- _Work request_
Use the text on content extraction to answer these questions.
(a) Which processing type does an item switch to when its article is changed in the Editor?
(b) Where is the extraction mode configured?
(c) Which extraction mode is marked as deprecated?

- _Text shown_

-*-*-

Content extraction

Content extraction is how BeyondWords turns source HTML into the article used to generate audio and video. It applies when ingesting content through Magic Embed, the RSS Feed Importer, the WordPress and Ghost plugins, the API, or URL imports.

Extracted text becomes the article within the content item. You can edit the article in the Editor, but changes there switch the item to manual_segment processing—see Processing type and filters below.

For precise control over title, author, publish date, and other metadata in your HTML, use data attributes alongside extraction settings and filters.

How it works

BeyondWords receives HTML—fetched from a live URL, imported from a feed, or sent directly via an integration.
Content filters (if configured) remove or retain whole HTML elements in the raw markup.
An extraction mode determines how editorial content is identified from the filtered HTML.
The result becomes the article used for segmentation and audio/video generation.

Filters run on HTML before segments are created. They operate on elements, not on individual words inside a paragraph.

Extraction modes

Configure the extraction mode in Settings → Extraction.

Mode	How it works	Best for
Automatic (default)	AI identifies editorial content; filters fine-tune the result	Most new projects
Manual	Filters alone define what is included or excluded	Predictable, markup-driven control
Legacy	Rule-based heuristics plus filters	Deprecated—migrate to Automatic

Automatic extraction

Automatic extraction uses AI to identify and extract editorial content from your page while ignoring elements that should not be used for audio or video generation. Configured content filters are applied to the HTML before AI extraction runs. In most cases, Exclude filters are the right tool—see Extraction mode and filters.

Although we have safeguards in place to improve extraction accuracy, there is a small risk that AI-based extraction may introduce unintended inaccuracies. Use Exclude filters to remove recurring non-editorial blocks (newsletter sign-ups, related-article widgets, etc.).

-*-*-

- _Collected data_
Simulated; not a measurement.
{"formula": "Hf3Pd2CuAl3", "space_group": "P-62m", "property": "orbital make-up of the electronic states", "method": {"name": "r²SCAN, with Löwdin's projections of the states", "program": "our DFT code", "known_error": "In our tests on 61 crystals, our DFT code and VASP agreed within 0.05 eV on a centre and 1 point on a share nine times in ten, but another choice of orbitals often changes a share by 10 to 60% of itself, and typically moves a centre by 0.1 eV, or by 0.3 for an early metal's d and 0.7 for a metal's p."}, "notes": ["Our DFT code projects the states on free atoms' orbitals, made orthogonal by Löwdin's method, and our own script averages over energy, so counts and shares are approximate.", "A shell's centre is the mean energy of the middle 80% of its filled states, over all its element's atoms, and its marks are the means around their 10% and 90% points. Its count includes its share of the bonds, so a formally empty shell has one too.", "Energies are from the Fermi level, and states are counted down to −12 eV, or −17 for Hf 5d and Al 3p. A shell may have gaps between its marks, so its centre is a mean and needn't be a level. Weight in a distant band can pull a mark far out, and the centre too.", "Densities of states are of both spins, and are converged to about 5%, except beside narrow peaks and in dips. Those at the Fermi level are averaged over about 0.1 eV, so beside a steep edge they take in its tail.", "The rest of the states lies in shells that aren't named, such as most elements' outer s, or in no orbital, as between the atoms. Most metals' empty p shells aren't projected on, so their neighbours' counts and shares take in part of that weight.", "These states are calculated without spin–orbit coupling, which would split Hf 5d."], "values": {"filled_shells": {"Hf 5d": {"electrons_per_atom": 3.0, "centre_eV": -2.75, "lower_mark_eV": -5.8, "upper_mark_eV": -0.5}, "Pd 4d": {"electrons_per_atom": 9.1, "centre_eV": -4.41, "lower_mark_eV": -5.4, "upper_mark_eV": -2.9}, "Cu 3d": {"electrons_per_atom": 9.6, "centre_eV": -4.31, "lower_mark_eV": -5.1, "upper_mark_eV": -3.4}, "Al 3p": {"electrons_per_atom": 2.5, "centre_eV": -3.33, "lower_mark_eV": -6.9, "upper_mark_eV": -0.8}}, "states_at_the_fermi_level_per_eV_per_atom": 0.4, "mean_states_per_eV_per_atom_in_ranges_from_the_fermi_level": {"−1.5 to 0 eV": 0.49, "−0.3 to 0 eV": 0.33, "0 to 0.3 eV": 0.36, "0 to 1.5 eV": 0.63}, "shares_at_the_fermi_level_percent": {"Hf 5d": 59, "Al 3p": 15, "Pd 4d": 11, "Cu 3d": 3, "the rest": 12}, "states_at_the_fermi_level_per_eV_per_atom_of_its_element": {"Hf 5d": 0.71, "Pd 4d": 0.21, "Cu 3d": 0.095, "Al 3p": 0.18}}, "structure": {"cell": {"a": 7.06, "c": 3.526}, "sites": [["Hf", "3f", 0.3984, 0, 0], ["Pd", "2d", "1/3", "2/3", 0.5], ["Cu", "1a", 0, 0, 0], ["Al", "3g", 0.7514, 0, 0.5]], "relaxed_in": "r²SCAN", "starting_structure": "a calculated one from the Alexandria database"}, "ground_state": {"method": "r²SCAN", "program": "our DFT code", "energy_above_hull_meV_per_atom": 36, "magnetic_order": "none"}, "notes_on_the_results": {"notes": ["Within 1.5 eV of the Fermi level the density of states, per eV and atom and averaged over about 0.1 eV, is highest (0.85) at +0.80 eV. Within 1.5 eV of the Fermi level it is lowest (0.28) at −0.25 eV."]}, "run_times": {"this_property": ["Our DFT code, r²SCAN single point with density of states (9 atoms, 360 k-points, 2,299-point k-mesh for the density of states): 26 s on 16 vCPUs (AMD EPYC)."]}}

-*-*-

- _Response area_
(a) manual_segment
(b) In Settings → Extraction
(c) Legacy